Gorbachev is considered one of the greatest reformers of the 20th century.

After taking over the Soviet leadership in 1985, Gorbachev introduced his reform policies known as "glasnost" (openness) and "perestroika" (restructuring), which opened up the Soviet Union to the world, and ultimately led to the collapse of the communist regime and the end of the Cold War with the United States.

"Your commitment to freedom and your courage over the decades to make the tough, albeit necessary, decisions, have made the world a safer place," U.S. President Joe Biden wrote in a letter released by Gorbachev's staff.

The letter said that the agreed extension to the U.S.-Russian New START nuclear-arms treaty was proof that the two countries would continue Gorbechev's "legacy."

German Chancellor Angela Merkel congratulated Gorbachev, who was instrumental in the German reunification in 1990.

"I take your day of honor as an opportunity to thank you once more for your personal commitment for the peaceful overcoming of the Cold War and the completion of German unity," Merkel wrote in a letter to the former leader.

"Your important contribution to a reunification in freedom remains as unforgotten in Germany as your constant personal engagement for friendly relations between our two countries," Merkel said.

Russian President Vladimir Putin also congratulated Gorbachev, despite cool relations between the Kremlin and the former Soviet leader.

Gorbachev also owns a political foundation and co-owns the Kremlin-critical newspaper Novaya gazeta.

"You rightly belong to those bright, unconventional people, extraordinary statesmen of our time, who have had a significant impact on the course of national and international history," Putin wrote in a congratulatory letter to Gorbachev, published by the Kremlin.

Gorbachev's "great professional and life experience" still allowed him to "actively participate in popular social and educational work" as well as "international humanitarian projects," Putin wrote.

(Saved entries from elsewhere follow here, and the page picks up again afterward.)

Crystal	Space group	Functional	Reflectance at the dip minimum [%]
tetragonal Ti14Mo3C3N13	I-42m	ML-r²SCAN	34.6
tetragonal ScBiTe	I4/mmm	ML-r²SCAN+rVV10	42.6
YScSe2	R3m	ML-r²SCAN	13.6
AuLaGa3	Cmcm	ML-r²SCAN	52.3
orthorhombic Y16Zr3Si3C2S6	Cmm2	ML-r²SCAN	34.7
trigonal BaMgAgIn	P3m1	ML-r²SCAN	38.9
Pd5AgBe4	F-43m	ML-r²SCAN	48.8
monoclinic LaYSc2Se4	P2/m	ML-r²SCAN	6.6
triclinic CaPdAsO6	P-1	ML-r²SCAN	11.5
tetragonal Hf5SiBi4	I4/m	ML-r²SCAN+rVV10	44.8
BaNiAgSb2	P4/nmm	ML-r²SCAN+rVV10	30.2
cubic HfSb2Ir	F-43m	ML-r²SCAN	40.6
tetragonal Al2Si4Sn3Ge	P-4m2	ML-r²SCAN	46.6
cubic NpNiRhZn	F-43m	ML-r²SCAN	48.2
monoclinic Mo4C5	C2/m	ML-r²SCAN	46.9
monoclinic Hg2SnSe	P21/m	ML-r²SCAN+rVV10	52.7
Ca2MgPd3Ga4	P-4m2	ML-r²SCAN	45.8
tetragonal Pd5Ga2Sb	I4/mcm	ML-r²SCAN	47.3
tetragonal SnPt9Pb2	P4/mmm	ML-r²SCAN	57.7
hexagonal LaAlGe	P-6m2	ML-r²SCAN	40.3
tetragonal BaMgPt2In	I-4m2	ML-r²SCAN	41.0
orthorhombic CaLaSb3	Cmcm	ML-r²SCAN	39.3
tetragonal Ga2RuB2	P4/mbm	ML-r²SCAN	41.5
tetragonal Hf2AuGa2	P4/mbm	ML-r²SCAN	46.4
orthorhombic TiAg2Zn2	Cmcm	ML-r²SCAN	47.1
Ca2Pd3AuGa4	P-4m2	ML-r²SCAN	57.8
rhombohedral YRhBC	R3	ML-r²SCAN	42.2
rhombohedral Pt2CuIr4	R-3m	ML-r²SCAN	69.5
cubic Ni21InFe20	Pm-3m	ML-r²SCAN	55.1
orthorhombic Tm6Al3Ga6FeIr2	Pmm2	ML-r²SCAN	46.1
orthorhombic Hf2Rh5Ba	Pbam	ML-r²SCAN	45.8
hexagonal Sr3Ga5Pd2Rh2Au	P-6m2	ML-r²SCAN	50.1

rhombohedral Sb(01-15)/orthorhombic RuSb₂(010) interface; ML-r2SCAN+rVV10 (remark: this method failed a lab check); W_sep: 0.9 J/m2
V₅Cr₄Mn (#123); ML-DFT-r2SCAN; predicted E_gap: 0.0 eV
orthorhombic Nb₂C(100)/rhombohedral InF₃(01-12) Schottky contact; ML-r2SCAN+rVV10 with HSE06 band edges (remark: this method failed a lab check); electron Schottky barrier: 0.3 eV
S solute in hcp Co at 900 K; ML-DFT-r2SCAN; free energy of solute segregation to grain boundaries: -0.9 eV
non-crystalline La₂₁.₉Nb₉.₆Si₃.₉O₆₄.₆; ML-r2SCAN+rVV10 (remark: a learned potential made the glass); formation energy E_f: -3.5 eV atom⁻¹
Tl₃NbO₄ (#13), Tl_Nb–Nb_Tl double antisite, charge: 0; ML-DFT-r2SCAN; formation energy of a close antisite pair: 2.5 eV
LiTlCeBr₆ (#163); ML-r2SCAN+rVV10; hole effective mass m_p*: 1.1 m_e
interface of In₀.₆₂₅Ga₀.₃₇₅As₀.₈₇₅Sb₀.₁₂₅ with GaSb, pseudomorphic on InP(001); ML-HSE06 + spin-orbit coupling (remark: this method failed a lab check); valence band offset of In₀.₆₂₅Ga₀.₃₇₅As₀.₈₇₅Sb₀.₁₂₅ with respect to GaSb: -0.6 eV
KGdTa₃Al₃O₁₄ (#64), (110) facet; ML-DFT-r2SCAN; surface energy γ: 1.2 J/m2
C(111) (diamond type) with a CuZn(110) overlayer; ML-r2SCAN+rVV10 with HSE06 band edges; electron Schottky barrier: 3.9 eV
AuBP (P2/m); ML-r2SCAN+rVV10; E_form: -0.1 eV atom⁻¹
Ca-terminated orthorhombic perovskite-type CaTiO₃(010) with an In(101) overlayer; ML-r2SCAN+rVV10 with HSE06 band edges; electron Schottky barrier: 0.7 eV
CdZnMn2Te4 (P-42m); ML-DFT-r2SCAN; predicted E_gap: 1.8 eV
Ca₂SnS₄ (#70); ML-DFT-r2SCAN; optical dielectric constant calculated with r2SCAN: 4.8
Y₂NiCuC₂ (#139); ML-DFT-r2SCAN (remark: without LO-TO splitting); highest optical phonon frequency at Γ: 855 cm^-1
V₂N (#60), (111) facet; ML-DFT-r2SCAN; DFT-r2SCAN adsorption energy of atomic hydrogen: -1.1 eV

ML estimates.

Ti(0001) on ZrSiO4(100) (zircon structure) was studied in ML-r2SCAN+rVV10 with HSE06 band edges, where its n-type Schottky barrier equals 1.63 eV.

Estimates, from a fitted model

For each compound: ML-estimated band gap [eV]; ML-estimated average atomic volume [Å³]; ML-estimated formation enthalpy [eV atom⁻¹]
CaFeSb0.2O2.8 | 2.06 11.80 -2.40
Ag0.15Rb0.85CdPSe4 | 2.37 29.2 -0.63
Cs0.75K0.25Cl | 7.98 35.2 -2.29
Cs2Sn0.93In0.2I5.8 | 1.16 44.8 -1.07
B6O0.8S0.2 | 3.40 7.66 -0.69
Na3In3Sn2Te6S4 | 1.63 31.6 -0.65
Fe0.25Mn0.75Br2 | 3.97 27.2 -1.11
Na2Pr2O4 | 4.55 15.32 -2.94
Sm2Se4O11 | 4.45 14.69 -1.87
La4Ge2.88Si0.12Se6O6 | 2.50 20.8 -2.27
Ba0.05Pb0.95Te0.5Se0.35S0.15 | 0.38 31.0 -0.49
CuFe0.98Mn0.02O2 | 1.30 11.36 -1.34
AgSe | 0.82 22.7 -0.10
NaV1.98Ti0.02O5 | 0.89 12.28 -2.46
cubic Ta3As2Te5 [I-43m] | 0.27 23.1 -0.48
Nd11Ge6Cl5O26 | 4.91 15.52 -3.06
Li2Fe2SiS6 | 1.69 19.53 -0.94
Ag2MgS4Sn | 2.17 23.5 -0.65
BaCu2GeTe4 | 0.85 29.6 -0.60
Zr2Zn3S7 | 1.84 21.2 -1.35
Cu2.9Ni0.1O4 | 1.09 10.56 -0.65
Sb2S0.49Se2.51 | 1.19 26.6 -0.26
RbTlS2 | 2.23 28.8 -0.76
In0.42Ga0.58Sb | 0.40 30.8 -0.18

Surrogate-model predictions for real and hypothetical materials (not calculations)

When the Al_{Se} defect in SrCuScSe2S (Cmcm) is calculated with ML-HSE (remark: further charges may be stable), the (+/0) donor level above the valence band is 0.98 eV.
We ran ML-HSE on the N_{Se} defect in HgRh2Se4 (Fd-3m) (remark: further charges may be stable) and found that its (+/0) donor level above the valence band is 0.32 eV.
We ran ML-r2SCAN+rVV10 with HSE06 band edges on the Al_{i} defect in GaAlSb2 (I-42d) (remark: further charges may be stable) and found that its (+/0) donor level above the valence band is 1.41 eV.
When the Eu_{Ca} defect in Ca2Sr2GeSi (P4mm) is calculated with ML-r2SCAN with HSE06 band edges (remark: further charges may be stable), the (+/0) donor level above the valence band is 0.25 eV.
When the Co_{Ag} defect in Ag2O3 (Fdd2) is calculated with ML-HSE (remark: further charges may be stable), the (+/0) donor level above the valence band is 0.56 eV.
We ran ML-HSE on the V_{O} defect in CaPtSn2O6 (Cmmm) (remark: further charges may be stable) and found that its (+/0) donor level above the valence band is 0.54 eV.
When F on S's site in Hg3CdS4 (I-42m) is calculated with ML-r2SCAN+rVV10 with HSE06 band edges (remark: further charges may be stable), the (+/0) donor level above the valence band is 0.81 eV.
When the H_{i} defect in CuIn2PS2 (I-4m2) is calculated with ML-r2SCAN with HSE06 band edges (remark: further charges may be stable), the (+/0) donor level above the valence band is 0.95 eV.
We ran ML-r2SCAN with HSE06 band edges on Pb vacancy in ZnPb2O5 (Cmcm) (remark: further charges may be stable) and found that its (+/0) donor level above the valence band is 0.93 eV.
We ran ML-r2SCAN with HSE06 band edges on the V_{N} defect in Sr2TaN3 (Pnnm) (remark: further charges may be stable) and found that its (+/0) donor level above the valence band is 2.56 eV.
We ran ML-HSE on the F_{Se} defect in Li8N2Se (I41md) (remark: further charges may be stable) and found that its (+/0) donor level above the valence band is 1.76 eV.
When the H_{i} defect in SiO2 (C2/c) is calculated with ML-r2SCAN with HSE06 band edges (remark: further charges may be stable), the (+/0) donor level above the valence band is 4.88 eV.
When vanadium at the Be position in BaBe2Si2O7 (Pmn21) is calculated with ML-r2SCAN with HSE06 band edges (remark: further charges may be stable), the (+/0) donor level above the valence band is 4.40 eV.
We ran ML-HSE on the Sr_{i} defect in Sr2MgTeO6 (R-3m) (remark: further charges may be stable) and found that its (+/0) donor level above the valence band is 4.14 eV.
When the Cl_{O} defect in C13H19NO5 (P21) is calculated with ML-HSE (remark: further charges may be stable), the (+/0) donor level above the valence band is 2.58 eV.
When the N_{Te} defect in YAgTe2 (P-421m) is calculated with ML-HSE (remark: further charges may be stable), the (+/0) donor level above the valence band is 0.01 eV.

Properties predicted by machine learning for materials that may not exist:

[ML-r2SCAN] trigonal PdAg₂ (P3̄m1, no. 164): compression modulus = 128 GPa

Many Russians also say he is responsible for the ensuing downfall of the Soviet Union in 1991. Putin himself has called the Soviet Union's collapse the "greatest geopolitical catastrophe" of the previous century.

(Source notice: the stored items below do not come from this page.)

compound	method	remark	formation energy per atom [eV atom⁻¹]
amorphous Ga29S15Se56	ML-r²SCAN+D3	a learned potential made the glass	-0.41
amorphous silicon-arsenic-antimony-tellurium-selenium (6 at.% Si, 18 at.% As, 20 at.% Sb, 50 at.% Te and 6 at.% Se)	ML-r²SCAN+D3	a learned potential made the glass	0.03
amorphous Si27Ga6As3Se52Te12	ML-r²SCAN+D3	a learned potential made the glass	-0.31
amorphous Ge24.4Al15O39.4N21.2	ML-r2SCAN meta-GGA	a learned potential made the glass	-1.87
amorphous Y-Si-Ta-Al-O (cation ratio Y:Si:Ta:Al = 39:27:26:8)	ML-r2SCAN meta-GGA	a learned potential made the glass	-3.29
amorphous Ti56Al44 oxynitride with 32% N	ML-r2SCAN meta-GGA	a learned potential made the glass	-2.33
amorphous silicon-arsenic-tellurium-selenium (16 at.% Si, 31 at.% As, 44 at.% Te and 9 at.% Se)	ML-r²SCAN+D3	a learned potential made the glass	0.04
amorphous Si33.4Mg3.3O50N13.3	ML-r2SCAN meta-GGA	a learned potential made the glass	-2.44
amorphous Al43Si38La19 oxide	ML-r2SCAN meta-GGA	a learned potential made the glass	-3.18
amorphous Si30.7Sr5Ti2.7O41.3N20.3	ML-r2SCAN meta-GGA	a learned potential made the glass	-2.31
amorphous (La0.54Ga0.41Sc0.05)2O3	ML-r2SCAN meta-GGA	a learned potential made the glass	-3.04
amorphous Mg52Si48 oxynitride with 18% N	ML-r2SCAN meta-GGA	a learned potential made the glass	-2.56
amorphous Si-Sc-O (cation ratio Si:Sc = 61:39)	ML-r2SCAN meta-GGA	a learned potential made the glass	-3.18
amorphous arsenic-selenium (7 at.% As and 93 at.% Se)	ML-r²SCAN+D3	a learned potential made the glass	0.07
amorphous Sb64Y36 oxide	ML-r2SCAN meta-GGA	a learned potential made the glass	-2.40
amorphous Mg-doped SiO2 (23 cation % Mg)	ML-r2SCAN meta-GGA	a learned potential made the glass	-2.91
amorphous gallium-antimony-tellurium-selenium (6 at.% Ga, 10 at.% Sb, 50 at.% Te and 34 at.% Se)	ML-r²SCAN+D3	a learned potential made the glass	-0.05
amorphous tin-germanium-antimony-tellurium (45 at.% Sn, 23 at.% Ge, 3 at.% Sb and 29 at.% Te)	ML-r²SCAN+D3	a learned potential made the glass	-0.04
amorphous gallium-arsenic (47 at.% Ga and 53 at.% As)	ML-r²SCAN+D3	a learned potential made the glass	-0.41
amorphous Ge-Mg-O (cation ratio Ge:Mg = 69:31)	ML-r2SCAN meta-GGA	a learned potential made the glass	-2.32
amorphous Si-La-Y-O (cation ratio Si:La:Y = 66:27:7)	ML-r2SCAN meta-GGA	a learned potential made the glass	-3.21
amorphous La-Mg-Si-O (cation ratio La:Mg:Si = 40:39:21)	ML-r2SCAN meta-GGA	a learned potential made the glass	-3.26
amorphous Ge38Si12Ga5Te16S29	ML-r²SCAN+D3	a learned potential made the glass	-0.14
amorphous gallium-germanium-silicon-sulfur (23 at.% Ga, 12 at.% Ge, 5 at.% Si and 60 at.% S)	ML-r²SCAN+D3	a learned potential made the glass	-0.56
amorphous Y-doped SiO2 (24 cation % Y)	ML-r2SCAN meta-GGA	a learned potential made the glass	-3.11
amorphous Si-La-Al-Ti-O (cation ratio Si:La:Al:Ti = 44:27:23:6)	ML-r2SCAN meta-GGA	a learned potential made the glass	-3.23
amorphous (Al0.48La0.27Sc0.25)2O3	ML-r2SCAN meta-GGA	a learned potential made the glass	-3.42
amorphous germanium-arsenic-tellurium (11 at.% Ge, 31 at.% As and 58 at.% Te)	ML-r²SCAN+D3	a learned potential made the glass	0.10
amorphous Si76Mg17Ta7 oxide	ML-r2SCAN meta-GGA	a learned potential made the glass	-2.91
amorphous Sc-Y-Mg-O (cation ratio Sc:Y:Mg = 43:33:24)	ML-r2SCAN meta-GGA	a learned potential made the glass	-3.36
amorphous La-Si-Al-Sr-O (cation ratio La:Si:Al:Sr = 41:37:17:5)	ML-r2SCAN meta-GGA	a learned potential made the glass	-3.36
amorphous Si22.5Sc12.8Al3.5O44.7N16.5	ML-r2SCAN meta-GGA	a learned potential made the glass	-2.62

Machine-learning estimates for known or invented materials (not calculations).

| Compound | Symmetry | Case | Method | Mean electron effective mass [electron masses] |
|---|---|---|---|---|
| CaO11P4 | Cmce, orthorhombic | - | ML-r²SCAN | 0.57 |
| F7Rb3Si | P4/mbm, tetragonal | - | ML-r²SCAN | 0.53 |
| BiKSSe | R3m, rhombohedral | - | ML-r²SCAN+rVV10 | 0.264 |
| C17H13Cl2IO4 | P-1 | - | ML-r²SCAN+rVV10 | 8.6 |
| Bi2O11Zr4 | C2/m, monoclinic | - | ML-HSE06 with spin-orbit coupling where it matters | 0.96 |
| K2NaCrBr6 | P21/c | - | ML-r²SCAN+U+rVV10 | 5.1 |
| BaAgAlF6 | C2 | - | ML-r²SCAN | 0.64 |
| O8S2TlY | R-3, rhombohedral | - | ML-r²SCAN+U | 1.51 |
| O6OsPoZr | Pmm2, orthorhombic | - | ML-r²SCAN+U | 2.8 |
| La3AsO3 | C2/m | - | ML-r²SCAN | 1.60 |
| PSScSe3 | P-1, triclinic | - | ML-r²SCAN+rVV10 | 0.91 |
| Ba2O11P2Pr2Ru | P21/m, monoclinic | carriers: electrons | ML-HSE06 with spin-orbit coupling where it matters, over all directions | 4.7 |
| AcBi(PO4)2 | P-3 | - | ML-r²SCAN | 1.32 |
| TiSnS3 | Pnma | - | ML-r²SCAN+rVV10 | 1.05 |
| Na3La2PuTe6 | C2/m | - | ML-r²SCAN+rVV10 | 18.9 |
| B2BaC6 | Fmm2, orthorhombic | - | ML-r²SCAN | 0.33 |
| Cl4I8K2Na5Rb5 | Cmmm, orthorhombic | - | ML-r²SCAN+rVV10 | 0.38 |
| Br9Nb2Rb3 | P42/mnm, tetragonal | - | ML-r²SCAN+rVV10 | 7.5 |
| KS4Sc2Tl | P-6m2, hexagonal | - | ML-r²SCAN | 1.05 |
| AsCd2Se2Y | R3m, rhombohedral | - | ML-r²SCAN+rVV10 | 0.189 |
| Cl6K2Na3Tl | C2/m, monoclinic | - | ML-r²SCAN+rVV10 | 0.94 |
| Sr3Ca15Sn7Te4S21 | C2/c | - | ML-r²SCAN+rVV10 | 0.34 |
| CuF8Li6 | I4/mmm, tetragonal | - | ML-r²SCAN | 12.0 |
| CdZnSb4 | F222 | - | ML-r²SCAN+rVV10 | 0.121 |
| Na3RbTh2Te6 | C2/m | - | ML-r²SCAN+rVV10 | 0.83 |
| B3LiO5 | P21, monoclinic | - | ML-r²SCAN | 0.73 |
| LaYMg4H14 | I-4m2 | - | ML-r²SCAN | 0.99 |
| Cd18Sn2Te3Se10S9 | C2/m | - | ML-r²SCAN+rVV10 | 0.142 |
| P2Rb2S7Y | C2, monoclinic | - | ML-r²SCAN+rVV10 | 1.16 |
| As2Ni3Se8 | Cmce, orthorhombic | - | ML-r²SCAN+U | 0.63 |
| Ba3NpO9Zr2 | P-3m1, trigonal | - | ML-r²SCAN | 5.3 |
| KNP2Zn4 | R-3m, rhombohedral | - | ML-r²SCAN+rVV10 | 0.252 |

Surrogate-model predictions for materials that may not exist (not simulated directly).

With ML-r2SCAN, we obtain for SrAlF5 (space group P2_12_12_1) a largest thickness coupling k2 of 0.13 %. With ML-r2SCAN+U, we obtain for TlNiAsO4 (space group R-3) (temperature: 300 K) a median speed (heat carriers) of 1.65 km/s.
Output of a DFT surrogate for real and hypothetical materials (not calculations)

formula & symmetry & method & states at Fermi level [per eV per atom] \\
\hline
PaSr$_3$O$_6$ & No. 14 & ML-DFT (r2SCAN) & 0.368 \\
Sc$_4$Sr$_2$As$_3$O$_2$ & No. 139 & ML-DFT (r2SCAN) & 0.355 \\
Ga$_3$Mg$_4$AuBa$_2$ & No. 115 & ML-DFT (r2SCAN) & 0.569 \\
PtIr$_2$I$_2$ & No. 160 & ML-rev-vdW-DF2 & 0.73 \\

A poll conducted by the All-Russia Opinion Research Center had 51 percent of respondents saying that he brought the nation more harm than good, while 32 percent said it was about equal, 7 percent viewed his action as mostly positive, and the rest were undecided. The nationwide poll of 1,600 was conducted on February 28 and had a margin of error of no more than 2.5 percentage points.

Pro-democratic forces, however, see him as a symbol of freedom, as he has criticized repression under Putin and warned against falling back into a dictatorship.